> [Exercise description]
Nothing is needed except the lines below that run from the one with "DFT results" through the one with "We ran r²SCAN+D3(BJ)", repeated exactly.

[Data items]
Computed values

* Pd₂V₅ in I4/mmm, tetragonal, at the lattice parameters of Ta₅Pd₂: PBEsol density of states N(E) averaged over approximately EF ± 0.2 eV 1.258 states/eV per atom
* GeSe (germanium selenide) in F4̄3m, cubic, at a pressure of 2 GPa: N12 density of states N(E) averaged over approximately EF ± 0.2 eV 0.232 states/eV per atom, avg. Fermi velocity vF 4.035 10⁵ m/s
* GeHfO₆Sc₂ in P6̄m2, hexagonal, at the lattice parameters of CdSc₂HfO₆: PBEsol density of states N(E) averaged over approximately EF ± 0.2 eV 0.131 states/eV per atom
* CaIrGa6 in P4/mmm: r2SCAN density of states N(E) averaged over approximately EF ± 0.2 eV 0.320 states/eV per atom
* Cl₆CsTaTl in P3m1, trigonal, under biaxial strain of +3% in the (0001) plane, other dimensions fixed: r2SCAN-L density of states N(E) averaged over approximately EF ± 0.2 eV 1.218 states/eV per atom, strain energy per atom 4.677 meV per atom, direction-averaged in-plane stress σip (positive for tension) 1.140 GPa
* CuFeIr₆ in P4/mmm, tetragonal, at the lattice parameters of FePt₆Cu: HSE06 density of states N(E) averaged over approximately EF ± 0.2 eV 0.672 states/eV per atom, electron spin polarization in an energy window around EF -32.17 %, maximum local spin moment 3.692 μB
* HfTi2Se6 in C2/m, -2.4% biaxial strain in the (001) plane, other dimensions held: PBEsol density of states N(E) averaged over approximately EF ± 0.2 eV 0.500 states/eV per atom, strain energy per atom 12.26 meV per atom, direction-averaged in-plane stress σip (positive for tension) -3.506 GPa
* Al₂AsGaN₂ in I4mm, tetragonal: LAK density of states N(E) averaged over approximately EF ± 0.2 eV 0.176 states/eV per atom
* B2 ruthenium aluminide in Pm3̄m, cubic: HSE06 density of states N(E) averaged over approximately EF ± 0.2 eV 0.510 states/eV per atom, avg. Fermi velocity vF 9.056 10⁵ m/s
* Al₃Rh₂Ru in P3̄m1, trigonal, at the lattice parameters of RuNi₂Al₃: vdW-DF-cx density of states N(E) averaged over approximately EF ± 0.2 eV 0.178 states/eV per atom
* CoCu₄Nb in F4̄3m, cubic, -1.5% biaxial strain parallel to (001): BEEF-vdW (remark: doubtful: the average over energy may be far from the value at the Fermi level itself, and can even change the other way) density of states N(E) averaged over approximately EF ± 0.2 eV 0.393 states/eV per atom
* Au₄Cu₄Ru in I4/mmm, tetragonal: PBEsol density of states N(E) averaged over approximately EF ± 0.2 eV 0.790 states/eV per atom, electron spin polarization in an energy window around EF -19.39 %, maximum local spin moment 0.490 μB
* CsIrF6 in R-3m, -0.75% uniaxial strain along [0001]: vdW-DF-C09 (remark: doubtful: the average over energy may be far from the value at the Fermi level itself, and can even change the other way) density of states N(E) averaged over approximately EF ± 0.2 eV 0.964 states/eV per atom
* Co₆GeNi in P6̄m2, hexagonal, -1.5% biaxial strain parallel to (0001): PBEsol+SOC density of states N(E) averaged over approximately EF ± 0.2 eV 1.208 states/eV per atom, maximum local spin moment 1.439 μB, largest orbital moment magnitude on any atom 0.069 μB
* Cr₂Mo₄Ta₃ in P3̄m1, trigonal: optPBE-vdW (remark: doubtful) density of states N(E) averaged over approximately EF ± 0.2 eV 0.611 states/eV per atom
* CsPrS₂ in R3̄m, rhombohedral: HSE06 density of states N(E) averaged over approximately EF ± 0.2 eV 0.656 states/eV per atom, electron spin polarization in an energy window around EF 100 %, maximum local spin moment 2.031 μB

* * *

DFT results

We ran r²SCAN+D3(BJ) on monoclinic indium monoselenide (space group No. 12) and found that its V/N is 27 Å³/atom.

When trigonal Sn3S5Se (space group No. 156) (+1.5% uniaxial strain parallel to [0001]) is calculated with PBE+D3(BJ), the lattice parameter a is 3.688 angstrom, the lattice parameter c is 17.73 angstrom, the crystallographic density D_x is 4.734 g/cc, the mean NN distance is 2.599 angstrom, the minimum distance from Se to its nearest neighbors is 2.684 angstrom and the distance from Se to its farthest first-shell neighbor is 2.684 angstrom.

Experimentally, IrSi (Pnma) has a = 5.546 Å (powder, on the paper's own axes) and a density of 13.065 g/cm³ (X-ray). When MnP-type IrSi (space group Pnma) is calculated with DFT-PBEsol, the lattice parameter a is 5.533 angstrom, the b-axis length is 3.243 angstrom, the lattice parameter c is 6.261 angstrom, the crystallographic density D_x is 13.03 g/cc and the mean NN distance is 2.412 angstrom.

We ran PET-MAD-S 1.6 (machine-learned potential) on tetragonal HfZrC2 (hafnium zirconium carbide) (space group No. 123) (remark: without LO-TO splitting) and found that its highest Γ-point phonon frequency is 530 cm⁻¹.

> [Completed task]
DFT results

We ran r²SCAN+D3(BJ) on monoclinic indium monoselenide (space group No. 12) and found that its V/N is 27 Å³/atom.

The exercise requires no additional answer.